Once the boy discovers this, and chooses to accept all responsibility for what happened, the Cat (Yahweh) appears and cleans up the whole mess, letting them in on the fact that he'd planned it all (in true "Let's allow the Devil to royally fuck with Job" fashion) just to teach them a lesson.




Okay kids, I need wonder, awe, and elation. And Mike, for Christ's sake, PLEASE stop staring at the giant green horizontal vagina!

This tendency to focus on the consequences of one's actions, culminating in understanding and forgiveness, ranges throughout several of Seuss's, shall we say, more cerebral works. The Grinch's eventual embracing of Christmas ana overall change of heart is not only derivitive of Dicken's Christmas Carol, but also seems to hearken to the story of the Apostle Paul. And let us not forget, brothers and sisters, those poor, downtrodden bare-bellied Sneetches who learn the importance of individuality and the superfluous merit of outter appearance, which not only seems to borrow from the Civil Rights Movement, (not to mention a rather disturbing visual wink at the Jews during the horror of Nazi Germany) but also portrays the scheister salesman as not so much a villain as a guy who's out to teach the Sneeches the meaning of tolerance... and if he makes a few bucks in the process, so be it... Sometimes I could almost stake my life on the belief that this character was the inspiration for Leland Gaunt from Stephen King's Needful Things. And it's still a prevalent story, even today. All of 2004's Super Bowl nonsense might've been averted if Janet Jackson had just taken a run through the star-remover machine.

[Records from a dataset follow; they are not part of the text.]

Computed values

Crystal & Symmetry & Case & Theory & Result \\
\hline
SrHfB₂C₂ & P3̄m1 & - & r2SCAN & length of lattice vector a 2.965 Å; c 8.204 Å \\
Sc₄CNSe₂ & P2/m & - & r2SCAN & length of lattice vector a 6.014 Å; b-axis length 3.477 Å; c 6.409 Å; density ρ 4.746 g cm⁻³; avg. NN distance r_NN 2.427 Å; mean Se–neighbor distance (6 nearest neighbors) 2.727 Å \\
NaCaYF₆ & P3 & - & HSE06 & length of lattice vector a 5.993 Å; c 3.560 Å \\
MnAl (manganese aluminum) & Pm3̄m & Ta_Al center, 1 in 16 & r2SCAN & length of lattice vector a 3.042 Å; ⟨d_NN⟩ (dopant site, 8-fold coordination) 2.667 Å; relative change in mean atomic volume 1.041 % \\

First-principles data

[AM05] trigonal NaCaLaI6 [P312]: hole effective mass mh* harmonically averaged over directions = 0.780 m0
[mBJ] monoclinic MgCd2Se3 [P2_1], [010] axis strained uniaxially by +1%: hole effective mass mh* harmonically averaged over directions = 0.596 m0
[r²SCAN] trigonal InAl2P3 [P3m1]: hole effective mass mh* harmonically averaged over directions = 0.329 m0
[r²SCAN] tetragonal NaBaZrBiO6 [P4/nmm], [110] axis strained uniaxially by -1.5% (remark: doubtful): hole effective mass mh* harmonically averaged over directions = 1.431 m0
[PBEsol] trigonal CaSb2O6 [P-31m], using the PbSb2O6 cell parameters: hole effective mass mh* harmonically averaged over directions = 3.944 m0
[LDA] In2Ga3Al3N8 [Pm], +1% biaxial strain in the (100) plane, other dimensions held: hole effective mass mh* harmonically averaged over directions = 0.521 m0
[r²SCAN+rVV10] tetragonal ordered W0.75Mo0.25O3 [I4mm] (remark: doubtful): hole effective mass mh* harmonically averaged over directions = 1.643 m0
[PBEsol] hexagonal ordered LuIn0.5Ga0.5O3 [P-6m2]: hole effective mass mh* harmonically averaged over directions = 1.217 m0
[mBJ] rhombohedral ordered YSc0.5Ga0.5N2 [R-3m]: hole effective mass mh* harmonically averaged over directions = 0.698 m0
[rVV10] hexagonal PbZnS2 [P-6m2] (remark: doubtful): hole effective mass mh* harmonically averaged over directions = 1.066 m0
[PBEsol] orthorhombic Pt3ZnO6 [Cmmm] (remark: doubtful): hole effective mass mh* harmonically averaged over directions = 0.808 m0
[PBE] tetragonal LaBiScAlO6 [I-4] (remark: doubtful): hole effective mass mh* harmonically averaged over directions = 1.294 m0
[LDA] orthorhombic YScAlN3 [Imm2], [001] axis strained uniaxially by +2.4% (remark: doubtful: the gap is so narrow that the bands may be inverted): hole effective mass mh* harmonically averaged over directions = 0.394 m0
[r²SCAN] hexagonal Na6ZnS4 [P6_3mc]: hole effective mass mh* harmonically averaged over directions = 0.817 m0
[r²SCAN+D3(BJ)] I-AuBr, strained +1.2% in shear between [001] and [100]: hole effective mass mh* harmonically averaged over directions = 0.476 m0, elastic strain energy = 0.013 meV atom⁻¹, τ_shear = 0.015 GPa
[PBE] BaCaSn2O6 [P4/mmm], on the lattice of BaPbSn2O6 (remark: doubtful): hole effective mass mh* harmonically averaged over directions = 1.784 m0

Computed values

Compound  Symmetry  System  Theory  Remark  Formation enthalpy [eV/atom]  experiment
TaNb3As2N2  Pmm2  -  PBEsol  -  -0.7  -
NiCo2S4  Fd-3m  -  PET-OMat-S (machine-learned potential)  -  -0.5  -
trigonal SiGe  P3m1, no. 156  -  LDA  -  0.0  -
orthorhombic AlGaTlP3  Imm2, no. 44  -  PET-MAD-S 1.6 (machine-learned potential)  -  -0.3  -
orthorhombic CrV3O8  Immm, no. 71  -  r2SCAN  doubtful: it includes the strain energy of another functional's geometry  -2.6  -
cubic TiPtLa2S6  Fm-3m, no. 225  -  PBEsol  -  -1.3  -
Bi2SbTe3  P3m1  -  PBE+rVV10L  -  -0.2  -
rutile HfO2  P42/mnm  -  PBE  -  -3.5  HfO2 (monoclinic, P21/c): formation enthalpy = -1140 kJ/mol, or -3.93 eV/atom (298 K)
rhombohedral perovskite AlBiO3  -  -  r2SCAN  -  -2.3  -
In2GaAs3  Cm  Cm order  PBE  -  -0.3  -
δ-MoN  P63mc  -  r2SCAN+D3(BJ)  -  -0.6  MoN (phase not stated): formation enthalpy = -70 kJ/mol
hexagonal CuAu  P-6m2, no. 187  -  MS2  doubtful: it includes the strain energy of another functional's geometry  0.1  CuAu (P4/mmm): formation enthalpy = -18 kJ/mol (320 K)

Maybe I'm wrong though. Maybe I'm just reading too much into the works of one of the world's most reknown children's authors. But even if I am, it doesn't excuse the fact that The Cat In The Hat was a lukewarm piece of foul-smelling ass hair (is there any other kind?) Perhaps Myers should have steered his cleaning machine towards the editing room and sucked out all of the shit. The trouble is, that most likely would have left his film as little more than a short subject tied onto the beginning of another lame film, possibly a political satire exposing the ridiculous nature of the war between Islam and Judaism, which all boils down to a matter of personal faith and taste, and how persistance and brute force will eventually make converts of us all. They could call it "Green Eggs And Ham."